Friday, June 8, 2007

Brazilian Grill

I'm a churrascaria virgin. If you don't know what a churrascaria is, so are you. A churrascaria is (c'mere, Wiki) a Portuguese or Brazilian steakhouse, specifically barbeque as that word is used to describe items cooked on or over a fire (versus American barbeque that usually describes food seasoned in a particular way that will cause generations-long feuding in some parts of the country). Several servers, each bearing skewer of different grilled meat, circulate among the diners and portions are sliced or slid off the skewer right at the table. A card at your side lets the servers know if you're ready for more (green) or can't take any more (red).

Oh, and there's a salad bar with the standard stuff, plus slightly more exotic things like marinated mushrooms and grilled eggplant. A steamer table nearby contains the extras – roasted potatoes, truly spicy shrimp, rice, black beans, garlicky chicken, braised collard greens.

Sounds good, right? Well, like so many other deflowerings that make you wonder what the big deal is, this wasn't. Oh, parts were good, even great. The star by far were the caipiranhas – the cachaca and lime cocktails were perfectly sweet (which means not too), perfectly strong (which means very), and none of that club soda stuff mucking up the works. The bacon-wrapped tilapia was tender and rich. The skirt steak was excellent. The sausages were short, plumb revelations of fennel-enhanced porkiness. The winner by far was a prime-ribesque stack of three steaks that was sliced into thin, buttery ribbons of rareness, juice and fat.

But the pork ribs were, how do I put this?, inedible. They looked edible, they smelled edible, but the eatable part of being edible was missing. And anything that was wrapped in bacon (with the exception of the tilapia) was extremely greasy because the bacon had somehow steamed instead of actually cooking, let alone crisping. I left a pile of pallid strips on my plate and I have been known to fix bacon in the middle of the night out of sheer need.

The space is quite nice. Nothing exists of the former (beloved) La Margarita, not even the walls, of which the remaining ones are now painted a warm mustard. The bar and tables are sleek-on-a-budget, but the entire feel would have a kind of funky, homemade elegance. If it weren't for the lighting. Wow. The steam table, salad bar and wide-open space already makes it feel like a cafeteria. Installing a gazillion 80-watt heat lamps in the ceiling completes the illusion.

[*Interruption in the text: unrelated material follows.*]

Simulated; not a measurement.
{"formula": "Mg3InSe4", "space_group": "P-43m", "property": "orbital make-up of the electronic states", "method": {"name": "r²SCAN+rVV10, with Löwdin's projections of the states", "program": "our DFT code", "known_error": "In our tests on 61 crystals, our DFT code and VASP agreed within 0.05 eV on a centre and 1 point on a share nine times in ten, but another choice of orbitals often changes a share by 10 to 60% of itself, and typically moves a centre by 0.1 eV, or by 0.3 for an early metal's d and 0.7 for a metal's p."}, "notes": ["Our DFT code projects the states on free atoms' orbitals, made orthogonal by Löwdin's method, and our own script averages over energy, so counts and shares are approximate.", "A shell's centre is the mean energy of the middle 80% of its filled states, over all its element's atoms, and its marks are the means around their 10% and 90% points. Its count includes its share of the bonds, so a formally empty shell has one too.", "Energies are from the Fermi level, and states are counted down to −17 eV. A shell may have gaps between its marks, so its centre is a mean and needn't be a level. Weight in a distant band can pull a mark far out, and the centre too.", "Densities of states are of both spins, and are converged to about 5%, except beside narrow peaks and in dips. Those at the Fermi level are averaged over about 0.1 eV, so beside a steep edge they take in its tail.", "The rest of the states lies in shells that aren't named, such as most elements' outer s, or in no orbital, as between the atoms. Most metals' empty p shells aren't projected on, so their neighbours' counts and shares take in part of that weight.", "These states are calculated without spin–orbit coupling, which would split In 5p and Se 4p."], "values": {"filled_shells": {"In 5s": {"electrons_per_atom": 1.5, "centre_eV": -5.29, "lower_mark_eV": -9.9, "upper_mark_eV": -0.2}, "In 5p": {"electrons_per_atom": 1.4, "centre_eV": null, "lower_mark_eV": null, "upper_mark_eV": -3.5}, "Se 4p": {"electrons_per_atom": 5.2, "centre_eV": -4.34, "lower_mark_eV": -6.0, "upper_mark_eV": -3.4}}, "states_at_the_fermi_level_per_eV_per_atom": 0.29, "mean_states_per_eV_per_atom_in_ranges_from_the_fermi_level": {"−1.5 to 0 eV": 0.083, "−0.3 to 0 eV": 0.25, "0 to 0.3 eV": 0.36, "0 to 1.5 eV": 0.18}, "shares_at_the_fermi_level_percent": {"Se 4p": 44, "In 5s": 40, "In 5p": 4, "the rest": 12}, "states_at_the_fermi_level_per_eV_per_atom_of_its_element": {"In 5s": 0.94, "In 5p": 0.086, "Se 4p": 0.26}}, "structure": {"cell": {"a": 6.064}, "sites": [["Mg", "3c", 0, 0.5, 0.5], ["In", "1a", 0, 0, 0], ["Se", "4e", 0.2634, 0.2634, 0.2634]], "relaxed_in": "r²SCAN+rVV10", "starting_structure": "a calculated one from the Alexandria database"}, "ground_state": {"method": "r²SCAN+rVV10", "program": "our DFT code", "energy_above_hull_meV_per_atom": 148, "magnetic_order": "none"}, "notes_on_the_results": {"notes": ["Part of In 5p lies far down, among the s bands, which pull its lower mark down to −14.4 eV, and can pull its centre too, which comes out at −6.53 eV, so neither is given as a value.", "Within 1.5 eV of the Fermi level the density of states, per eV and atom and averaged over about 0.1 eV, is highest (0.36) at +0.20 eV. It stays above half of that from −0.28 to +0.38 eV. Unaveraged, it is under 0.002, as in a gap or a very light band, from about −3.07 to −1.27 eV."]}, "run_times": {"this_property": ["Our DFT code, r²SCAN+rVV10 single point with density of states (8 atoms, 6×6×6 k-mesh, 11×11×11 k-mesh for the density of states): 76 s on 4 vCPUs (Intel Xeon)."]}}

So, okay, I'm not here just to complain. I'm here to help. Here's my advice. Turn down the megawattage, tell your servers to stop standing around looking bored (so what if the restaurant is empty? It's a restaurant, I guarantee there's something to do somewhere), ease up on the bacon, lose the pork rib vendor, and reconsider the $27.50 per person price tag until the whole thing improves drastically or you'll never get anyone back. Just don't mess with the caipiranhas.

3 comments:

Red Slice said...

Too funny about the tapas places all being noisy - so true! If they were quiet, I think people would be afraid to keep ordering. Great review!

Anonymous said...

I went there and I loved...I think it is really good for $27.50 if you guys want something better drive to Chicago and pay 60 dollars for person. I loved everything and I do not have anything to talk bad about it! I will go back!!!

silver said...

Fair enough. But why not drive farther and pay more if it's better? Don't get me wrong, I love a great cheeseburger and I love that one can be had for $4 around the corner, but when you get up over $25 an entree, quantity and proximity don't make up for badly prepared food. Or shouldn't, anyway. Anyone else have an opinion?